Work item:
Every record that follows should appear again in your answer, exactly the same.

Stored data:

First-principles data

Ca4MgRh6Sb6 [Im-3m] by a learned potential, quasi-harmonic to first order, on a structure that the potential relaxed and DFT didn't → thermal expansion along c at 300 K by a learned potential 11.3 10⁻⁶/K
sulvanite-type copper vanadium selenide by strained cells' stresses (r2SCAN) → longitudinal modulus, as AMSET was given it 71 GPa
Ca2ZnP2 [No. 59] by r²SCAN → volume 21.9 Å³ per atom
KAuBr3 [C2/m] by r2SCAN+rVV10 → volume 31.3 Å³ per atom
SrPdAg4 [No. 187] by r²SCAN → resistivity at 300 K 6.9 μΩ cm
Ta2WFe [No. 225] by r²SCAN → density 15.96 g/cm³, cohesive energy 7.15 eV/atom, states at Fermi level 0.577 per eV per atom
Na2Mg(PO4)F [Pbcn] by r²SCAN → volume 11.5 Å³ per atom [experiment: volume = 11.78 Å³/atom (diffraction)]
Pb6O(BO3)3F [No. 57] by r²SCAN → static dielectric constant 16.8
Zr2WO6F2 [No. 35] by r2SCAN+rVV10 (remark: without LO-TO splitting) → highest zone-center phonon frequency 893 cm⁻¹
LiCd2Br2Cl3 [No. 156] by r2SCAN, of the electrons alone, at long wavelengths → birefringence 0.139, refractive index 1.806
NaPd3Si2 [No. 74], (011)-oriented surface by GGA-PBEsol → work function 3.38 eV
KLa5Ti5O18 [No. 146] by r2SCAN, of the electrons alone, at long wavelengths → refractive index 2.360, birefringence 0.118
CdInPS [Pmn21] by HSE06 → calculated band gap 1.51 eV
C-type lutetium pyrosilicate by r²SCAN → highest zone-centre line's slope with pressure 4.97 cm⁻¹ per GPa, highest zone-centre line's Grüneisen parameter 0.70, slope with pressure of the highest Raman-active line 6.74 cm⁻¹ per GPa, least Grüneisen parameter of a zone-centre line above 50 cm⁻¹ -2.04, bulk modulus under hydrostatic pressure 157 GPa, highest vibration at Γ, without the longitudinal shift 1106 cm⁻¹
BaMgSiH [No. 129] by GGA-PBEsol → logarithmic mean energy of the phonons that couple 16.9 meV, London penetration depth without defects 76 nm, coherence length without defects 343 nm, spread of the superconducting gap over the Fermi surface 74 %, product of λ and the phonons' mean square energy 493 meV²
SrHBr (strontium hydride bromide) [No. 129] by HSE06 → calculated least direct gap 4.79 eV
KNa2(BF4)3 [No. 21] by r²SCAN → electronic permittivity 1.63
Mg2Al [P-62m] by GGA-PBEsol → formation energy 0.01 eV per atom
Zr6IrIn2 [No. 189] by r²SCAN → volume 22.2 Å³ per atom
skutterudite Sn3Ir2Se3 [R-3] by HSE06 → calculated band gap 1.09 eV
NaCa4TlN2 [No. 187] by r2SCAN+rVV10 → volume 24.8 Å³ per atom
HfZrN2I2 [No. 25], temperature: 300, carriers: holes, doping: 19 by r²SCAN → mobility of holes at 300 K by AMSET along the second-best axis 38 cm²/(V s), share of polar phonons in the pure crystal's scattering of holes at 300 K 95 %, mobility with 10¹⁹ holes per cm³ at 300 K by AMSET 65 cm²/(V s), conductivity with 10¹⁹ holes per cm³ at 300 K by AMSET 104 S/cm, peak figure of merit with holes at 300 K for an assumed lattice 0.15, holes' deformation potential 3.2 eV
Li2Se (lithium selenide) [No. 62] by r²SCAN → net magnetic moment 0.00 μB per atom
LuTa3C3N [No. 129] by LDA → formation energy -1.03 eV per atom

Response area:
First-principles data

Ca4MgRh6Sb6 [Im-3m] by a learned potential, quasi-harmonic to first order, on a structure that the potential relaxed and DFT didn't → thermal expansion along c at 300 K by a learned potential 11.3 10⁻⁶/K
sulvanite-type copper vanadium selenide by strained cells' stresses (r2SCAN) → longitudinal modulus, as AMSET was given it 71 GPa
Ca2ZnP2 [No. 59] by r²SCAN → volume 21.9 Å³ per atom
KAuBr3 [C2/m] by r2SCAN+rVV10 → volume 31.3 Å³ per atom
SrPdAg4 [No. 187] by r²SCAN → resistivity at 300 K 6.9 μΩ cm
Ta2WFe [No. 225] by r²SCAN → density 15.96 g/cm³, cohesive energy 7.15 eV/atom, states at Fermi level 0.577 per eV per atom
Na2Mg(PO4)F [Pbcn] by r²SCAN → volume 11.5 Å³ per atom [experiment: volume = 11.78 Å³/atom (diffraction)]
Pb6O(BO3)3F [No. 57] by r²SCAN → static dielectric constant 16.8
Zr2WO6F2 [No. 35] by r2SCAN+rVV10 (remark: without LO-TO splitting) → highest zone-center phonon frequency 893 cm⁻¹
LiCd2Br2Cl3 [No. 156] by r2SCAN, of the electrons alone, at long wavelengths → birefringence 0.139, refractive index 1.806
NaPd3Si2 [No. 74], (011)-oriented surface by GGA-PBEsol → work function 3.38 eV
KLa5Ti5O18 [No. 146] by r2SCAN, of the electrons alone, at long wavelengths → refractive index 2.360, birefringence 0.118
CdInPS [Pmn21] by HSE06 → calculated band gap 1.51 eV
C-type lutetium pyrosilicate by r²SCAN → highest zone-centre line's slope with pressure 4.97 cm⁻¹ per GPa, highest zone-centre line's Grüneisen parameter 0.70, slope with pressure of the highest Raman-active line 6.74 cm⁻¹ per GPa, least Grüneisen parameter of a zone-centre line above 50 cm⁻¹ -2.04, bulk modulus under hydrostatic pressure 157 GPa, highest vibration at Γ, without the longitudinal shift 1106 cm⁻¹
BaMgSiH [No. 129] by GGA-PBEsol → logarithmic mean energy of the phonons that couple 16.9 meV, London penetration depth without defects 76 nm, coherence length without defects 343 nm, spread of the superconducting gap over the Fermi surface 74 %, product of λ and the phonons' mean square energy 493 meV²
SrHBr (strontium hydride bromide) [No. 129] by HSE06 → calculated least direct gap 4.79 eV
KNa2(BF4)3 [No. 21] by r²SCAN → electronic permittivity 1.63
Mg2Al [P-62m] by GGA-PBEsol → formation energy 0.01 eV per atom
Zr6IrIn2 [No. 189] by r²SCAN → volume 22.2 Å³ per atom
skutterudite Sn3Ir2Se3 [R-3] by HSE06 → calculated band gap 1.09 eV
NaCa4TlN2 [No. 187] by r2SCAN+rVV10 → volume 24.8 Å³ per atom
HfZrN2I2 [No. 25], temperature: 300, carriers: holes, doping: 19 by r²SCAN → mobility of holes at 300 K by AMSET along the second-best axis 38 cm²/(V s), share of polar phonons in the pure crystal's scattering of holes at 300 K 95 %, mobility with 10¹⁹ holes per cm³ at 300 K by AMSET 65 cm²/(V s), conductivity with 10¹⁹ holes per cm³ at 300 K by AMSET 104 S/cm, peak figure of merit with holes at 300 K for an assumed lattice 0.15, holes' deformation potential 3.2 eV
Li2Se (lithium selenide) [No. 62] by r²SCAN → net magnetic moment 0.00 μB per atom
LuTa3C3N [No. 129] by LDA → formation energy -1.03 eV per atom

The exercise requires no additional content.